▶ **TASK**
Copy each line from the listing below where the word "free" shows up.

▶ **LISTED RECORDS**
Segment Open

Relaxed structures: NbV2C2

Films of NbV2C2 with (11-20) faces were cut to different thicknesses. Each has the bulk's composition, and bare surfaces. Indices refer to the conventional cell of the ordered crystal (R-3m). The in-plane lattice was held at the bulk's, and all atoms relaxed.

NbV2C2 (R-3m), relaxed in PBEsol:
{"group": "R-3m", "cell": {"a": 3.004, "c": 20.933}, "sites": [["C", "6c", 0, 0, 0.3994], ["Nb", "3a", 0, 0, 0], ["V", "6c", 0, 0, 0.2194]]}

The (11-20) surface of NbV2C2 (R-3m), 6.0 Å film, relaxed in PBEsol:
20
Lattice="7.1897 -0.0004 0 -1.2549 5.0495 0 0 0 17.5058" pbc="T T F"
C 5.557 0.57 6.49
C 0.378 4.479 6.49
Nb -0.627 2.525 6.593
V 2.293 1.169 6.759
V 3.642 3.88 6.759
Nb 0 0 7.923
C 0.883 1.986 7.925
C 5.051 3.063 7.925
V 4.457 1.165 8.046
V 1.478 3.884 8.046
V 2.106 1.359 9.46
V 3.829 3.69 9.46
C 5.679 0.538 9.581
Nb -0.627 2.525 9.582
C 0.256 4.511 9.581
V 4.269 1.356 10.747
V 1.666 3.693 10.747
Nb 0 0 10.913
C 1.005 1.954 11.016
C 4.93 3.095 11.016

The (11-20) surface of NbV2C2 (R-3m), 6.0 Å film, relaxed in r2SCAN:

Segment Closed
Segment Open

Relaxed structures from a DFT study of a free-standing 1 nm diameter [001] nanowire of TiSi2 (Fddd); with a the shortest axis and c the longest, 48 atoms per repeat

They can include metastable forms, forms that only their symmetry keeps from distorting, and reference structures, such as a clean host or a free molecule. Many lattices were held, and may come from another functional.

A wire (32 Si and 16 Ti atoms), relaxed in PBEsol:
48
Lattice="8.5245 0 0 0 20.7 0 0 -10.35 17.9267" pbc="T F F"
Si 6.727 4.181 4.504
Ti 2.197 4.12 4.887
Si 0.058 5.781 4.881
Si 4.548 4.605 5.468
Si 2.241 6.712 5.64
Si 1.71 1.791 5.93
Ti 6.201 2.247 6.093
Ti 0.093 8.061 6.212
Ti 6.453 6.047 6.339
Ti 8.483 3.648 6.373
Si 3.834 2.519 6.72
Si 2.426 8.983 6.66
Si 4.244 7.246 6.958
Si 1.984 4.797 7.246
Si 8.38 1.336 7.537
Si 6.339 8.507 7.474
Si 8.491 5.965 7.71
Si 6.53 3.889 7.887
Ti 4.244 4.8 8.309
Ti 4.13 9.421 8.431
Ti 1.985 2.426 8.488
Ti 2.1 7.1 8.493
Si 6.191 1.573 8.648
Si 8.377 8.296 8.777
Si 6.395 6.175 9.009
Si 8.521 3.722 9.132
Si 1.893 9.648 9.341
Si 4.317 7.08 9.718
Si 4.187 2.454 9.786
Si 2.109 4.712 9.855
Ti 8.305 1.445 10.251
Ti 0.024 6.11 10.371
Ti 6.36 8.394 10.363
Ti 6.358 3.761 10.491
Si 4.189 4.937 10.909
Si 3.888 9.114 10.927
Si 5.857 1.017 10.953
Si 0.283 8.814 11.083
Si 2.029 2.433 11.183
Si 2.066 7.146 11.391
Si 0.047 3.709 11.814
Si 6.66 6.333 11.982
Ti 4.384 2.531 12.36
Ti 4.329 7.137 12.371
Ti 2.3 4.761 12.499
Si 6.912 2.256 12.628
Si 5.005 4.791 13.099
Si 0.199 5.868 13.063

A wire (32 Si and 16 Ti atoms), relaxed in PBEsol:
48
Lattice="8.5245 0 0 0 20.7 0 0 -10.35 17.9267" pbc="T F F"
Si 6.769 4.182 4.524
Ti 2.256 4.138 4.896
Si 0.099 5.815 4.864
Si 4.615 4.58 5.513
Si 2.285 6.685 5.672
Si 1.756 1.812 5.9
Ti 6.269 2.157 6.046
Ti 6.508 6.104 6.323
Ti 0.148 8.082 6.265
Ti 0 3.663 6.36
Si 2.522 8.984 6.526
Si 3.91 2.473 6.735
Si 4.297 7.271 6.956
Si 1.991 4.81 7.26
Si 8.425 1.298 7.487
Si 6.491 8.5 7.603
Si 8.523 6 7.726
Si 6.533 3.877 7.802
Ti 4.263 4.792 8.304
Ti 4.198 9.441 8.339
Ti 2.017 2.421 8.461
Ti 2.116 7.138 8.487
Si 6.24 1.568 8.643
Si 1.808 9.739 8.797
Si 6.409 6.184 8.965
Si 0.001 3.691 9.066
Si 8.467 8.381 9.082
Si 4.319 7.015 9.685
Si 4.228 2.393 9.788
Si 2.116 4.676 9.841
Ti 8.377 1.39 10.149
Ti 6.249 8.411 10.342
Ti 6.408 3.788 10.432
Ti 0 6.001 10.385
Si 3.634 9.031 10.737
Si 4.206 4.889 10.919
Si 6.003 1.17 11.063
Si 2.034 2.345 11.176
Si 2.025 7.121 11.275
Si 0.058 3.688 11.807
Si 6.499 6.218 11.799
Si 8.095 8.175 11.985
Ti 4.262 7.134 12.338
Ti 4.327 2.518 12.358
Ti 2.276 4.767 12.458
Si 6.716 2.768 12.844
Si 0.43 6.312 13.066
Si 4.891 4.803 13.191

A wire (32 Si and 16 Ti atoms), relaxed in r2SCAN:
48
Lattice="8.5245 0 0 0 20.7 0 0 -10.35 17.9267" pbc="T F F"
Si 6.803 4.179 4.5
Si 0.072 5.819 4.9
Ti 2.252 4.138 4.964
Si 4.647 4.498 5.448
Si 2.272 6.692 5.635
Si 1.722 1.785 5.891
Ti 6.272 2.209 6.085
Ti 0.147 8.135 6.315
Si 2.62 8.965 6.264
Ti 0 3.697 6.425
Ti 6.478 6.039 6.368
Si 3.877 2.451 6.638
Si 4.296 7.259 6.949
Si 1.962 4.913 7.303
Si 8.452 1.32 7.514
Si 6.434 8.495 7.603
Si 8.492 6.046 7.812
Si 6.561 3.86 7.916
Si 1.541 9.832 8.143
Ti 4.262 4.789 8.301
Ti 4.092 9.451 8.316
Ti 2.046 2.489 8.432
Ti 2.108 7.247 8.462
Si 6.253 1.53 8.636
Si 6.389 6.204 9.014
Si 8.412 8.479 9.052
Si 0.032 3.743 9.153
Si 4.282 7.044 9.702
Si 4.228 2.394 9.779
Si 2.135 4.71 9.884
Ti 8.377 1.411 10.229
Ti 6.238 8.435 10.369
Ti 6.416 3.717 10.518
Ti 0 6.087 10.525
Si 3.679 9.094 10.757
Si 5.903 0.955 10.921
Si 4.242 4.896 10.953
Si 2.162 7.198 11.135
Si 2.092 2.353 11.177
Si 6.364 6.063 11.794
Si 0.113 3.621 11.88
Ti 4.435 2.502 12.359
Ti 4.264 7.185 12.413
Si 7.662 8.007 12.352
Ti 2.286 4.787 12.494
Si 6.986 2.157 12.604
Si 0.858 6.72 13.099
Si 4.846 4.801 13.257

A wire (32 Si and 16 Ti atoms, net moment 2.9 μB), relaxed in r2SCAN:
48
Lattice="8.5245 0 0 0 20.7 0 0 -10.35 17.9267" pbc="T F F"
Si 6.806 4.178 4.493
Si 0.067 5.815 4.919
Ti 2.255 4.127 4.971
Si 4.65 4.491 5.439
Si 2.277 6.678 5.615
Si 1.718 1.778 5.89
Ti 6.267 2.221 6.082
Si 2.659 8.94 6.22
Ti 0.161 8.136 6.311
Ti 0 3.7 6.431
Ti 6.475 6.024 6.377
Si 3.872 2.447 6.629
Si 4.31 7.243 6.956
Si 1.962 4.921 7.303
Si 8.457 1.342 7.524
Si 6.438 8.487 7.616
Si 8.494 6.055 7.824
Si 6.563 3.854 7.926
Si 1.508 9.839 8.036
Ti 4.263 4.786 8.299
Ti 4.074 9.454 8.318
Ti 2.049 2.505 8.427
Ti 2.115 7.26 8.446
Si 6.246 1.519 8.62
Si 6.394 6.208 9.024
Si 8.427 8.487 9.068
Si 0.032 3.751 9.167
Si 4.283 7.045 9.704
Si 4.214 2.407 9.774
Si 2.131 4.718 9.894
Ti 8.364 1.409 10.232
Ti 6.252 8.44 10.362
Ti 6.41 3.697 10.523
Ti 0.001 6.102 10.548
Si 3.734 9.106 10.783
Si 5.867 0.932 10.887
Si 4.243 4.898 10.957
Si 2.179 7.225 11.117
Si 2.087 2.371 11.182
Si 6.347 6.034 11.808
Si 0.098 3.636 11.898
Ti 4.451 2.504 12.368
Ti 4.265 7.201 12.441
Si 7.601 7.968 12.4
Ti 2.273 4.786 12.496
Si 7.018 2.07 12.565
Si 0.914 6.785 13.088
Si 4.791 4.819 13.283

Segment Closed

▶ **PROBLEM SOLUTION**
Relaxed structures from a DFT study of a free-standing 1 nm diameter [001] nanowire of TiSi2 (Fddd); with a the shortest axis and c the longest, 48 atoms per repeat
They can include metastable forms, forms that only their symmetry keeps from distorting, and reference structures, such as a clean host or a free molecule. Many lattices were held, and may come from another functional.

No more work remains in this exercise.